This is one of the oddest books I've ever read, so I give it an extra star for quirkiness.

Odd editing... riddled with typos, exclamation points, poor grammar, bad exposition (mentioning something as if it had already been explained, then explaining it later), and repeated phrases, anecdotes and even whole sections.

Odd theology... the moral I gleaned is that you can apparently be as big a jerk as you want in life because God forgives everything.

Odd racist overtones... considering that the three teammates called out for lack of hustle were the three black position players during most of Peterson's time with the Yankees; at the same time, almost all the white players are uniformly described as "good guys" with "great wives."

Odd life advice... don't buy life insurance or root for the Mets, but be sure invest in real estate (unless it falls into the hands of your first wife during the divorce settlement, then you can obsess about real estate values for 40 years).
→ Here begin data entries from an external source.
Simulation summary

La2Rh2Au in P4/mbm / r2SCAN meta-GGA / electronic DOS in a window of about ±0.4 eV centered on the Fermi energy: 0.577 states/eV per atom
Ru4Rh5 in I4/mmm, neutral Rh vacancy (next to 6 Rh and 6 Ru), 27-atom cell / mBEEF / electronic DOS in a window of about ±0.4 eV centered on the Fermi energy: 1.032 states/eV per atom
Co6Ni3Cu in Amm2 / BEEF-vdW / electronic DOS in a window of about ±0.4 eV centered on the Fermi energy: 1.054 states/eV per atom / spin polarization near the Fermi level: -71.27 % / maximum local spin moment: 1.694 μ_B
Ni5Cu6 in C2/m / r2SCAN meta-GGA / electronic DOS in a window of about ±0.4 eV centered on the Fermi energy: 1.117 states/eV per atom
ordered Sn0.5Ge0.125Si0.375 in R3m, point defect V_Si× (next to 4 Si), supercell of 32 atoms / HSE06 hybrid DFT (remark: doubtful: the average over energy may be far from the value at the Fermi level itself, and can even change the other way) / electronic DOS in a window of about ±0.4 eV centered on the Fermi energy: 0.174 states/eV per atom
perovskite Ti3AlC / DFT (PBEsol) / electronic DOS in a window of about ±0.4 eV centered on the Fermi energy: 0.664 states/eV per atom
Be17Hf2 in R-3m, point defect Ta_Hf, 1/4 substitution / r2SCAN meta-GGA / electronic DOS in a window of about ±0.4 eV centered on the Fermi energy: 0.149 states/eV per atom
ordered W1.5Mo1.5Al in Pmm2 / HSEsol / electronic DOS in a window of about ±0.4 eV centered on the Fermi energy: 0.344 states/eV per atom / Voigt–Reuss–Hill shear modulus: 153.0 GPa / Hill Young's modulus EH: 386.5 GPa / Poisson's ratio νH in the Hill approximation: 0.263 / polycrystalline longitudinal sound velocity: 6.172 km/s / speed of sound (shear waves, polycrystal): 3.498 km/s
Hf3Ge2 in P4/mbm, vanadium substituting for Ge, 1/12 substitution / DFT-LDA / electronic DOS in a window of about ±0.4 eV centered on the Fermi energy: 0.693 states/eV per atom
Hf6ZrCN6 in R3m, neutral C-on-N antisite (site 2 of 6), 56-atom cell / DFT (PBEsol) / electronic DOS in a window of about ±0.4 eV centered on the Fermi energy: 0.273 states/eV per atom
Ni2CuZn5 in I4/mmm / r2SCAN meta-GGA / electronic DOS in a window of about ±0.4 eV centered on the Fermi energy: 0.381 states/eV per atom
NbPd2Al3 in P4/mmm / DFT-LDA / electronic DOS in a window of about ±0.4 eV centered on the Fermi energy: 0.375 states/eV per atom
Mo9NiSi6 in C2, point defect Si_Mo× (15-fold site), supercell of 32 atoms / DFT-LDA / electronic DOS in a window of about ±0.4 eV centered on the Fermi energy: 0.620 states/eV per atom
ScRuGa in P-62m, point defect V_Ga× (next to 3 Ru and 6 Sc), supercell of 27 atoms / r²SCAN+SOC / electronic DOS in a window of about ±0.4 eV centered on the Fermi energy: 0.506 states/eV per atom
ScCo2C in P6222, point defect V_Co×, supercell of 36 atoms / HSE06 hybrid DFT / electronic DOS in a window of about ±0.4 eV centered on the Fermi energy: 0.419 states/eV per atom
Co2ZrSi2 in I4/mmm, point defect Ga_Co, 1/10 substitution / r2SCAN meta-GGA / electronic DOS in a window of about ±0.4 eV centered on the Fermi energy: 0.523 states/eV per atom
YbOs2 in P63/mmc, point defect Sr_Yb, 1/12 substitution / r2SCAN meta-GGA / electronic DOS in a window of about ±0.4 eV centered on the Fermi energy: 2.798 states/eV per atom
Au7Al3 in P63mc / HSE06 hybrid DFT / electronic DOS in a window of about ±0.4 eV centered on the Fermi energy: 0.236 states/eV per atom
Ti7PtC5 in Cm, dopants close together / r²SCAN+SOC / electronic DOS in a window of about ±0.4 eV centered on the Fermi energy: 0.499 states/eV per atom
InAl5N3P3 in P3m1, Si substituting for N (site 1 of 3), 1 in 12 / HSE06 hybrid DFT / electronic DOS in a window of about ±0.4 eV centered on the Fermi energy: 0.038 states/eV per atom
ScCr3W2 in Cm / r2SCAN meta-GGA / electronic DOS in a window of about ±0.4 eV centered on the Fermi energy: 0.855 states/eV per atom
V2MoMn in Pmma / HSE06 hybrid DFT / electronic DOS in a window of about ±0.4 eV centered on the Fermi energy: 0.453 states/eV per atom
Zr2VAl3 in R-3m / HSE06 hybrid DFT / electronic DOS in a window of about ±0.4 eV centered on the Fermi energy: 0.613 states/eV per atom
Zr16Zn15Cu in Fm-3m / HISS / electronic DOS in a window of about ±0.4 eV centered on the Fermi energy: 0.341 states/eV per atom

Simulation summary

| formula | space group | system | experimental value | functional | remark | result |
|---|---|---|---|---|---|---|
| antifluorite disodium selenide | - | pressure: 1 GPa | - | TASK | - | hole effective mass (harmonic mean over directions) 1.234 mₑ |
| zinc-blende aluminium phosphide | F$\bar{4}$3m, #216 | pressure: 1.5 GPa | - | r2SCAN | - | hole effective mass (harmonic mean over directions) 0.362 mₑ |
| rhombohedral ordered In$_{0.75}$Al$_{0.25}$N | R$\bar{3}$m, #166 | - | - | rev-vdW-DF2 | doubtful | hole effective mass (harmonic mean over directions) 0.673 mₑ |
| Mg2ZnO3 | I4/mmm | +1.5% biaxial strain in the (001) plane | - | PBEsol | - | hole effective mass (harmonic mean over directions) 0.871 mₑ; G$_{VRH}$ 98.25 GPa; E$_{Hill}$ 243.1 GPa; C11 279.4 GPa; C12 49.07 GPa |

Oh, parenthetically, about that divorce: Odd that this book glossed over the one thing Peterson is most known for... that he swapped wives and children and family dogs with a teammate in 1973. Oh, but that will be the subject of another book, it's explained.

Mr. Peterson, you were a splendid pitcher for the Yankees many years ago. I rooted for you as a boy. Thank you for bringing back those memories. I admire your professional career and if you ever do draft another book, please contact me before self-publishing again.

Odd, but I think I may be able to help you. I'd edit it for free.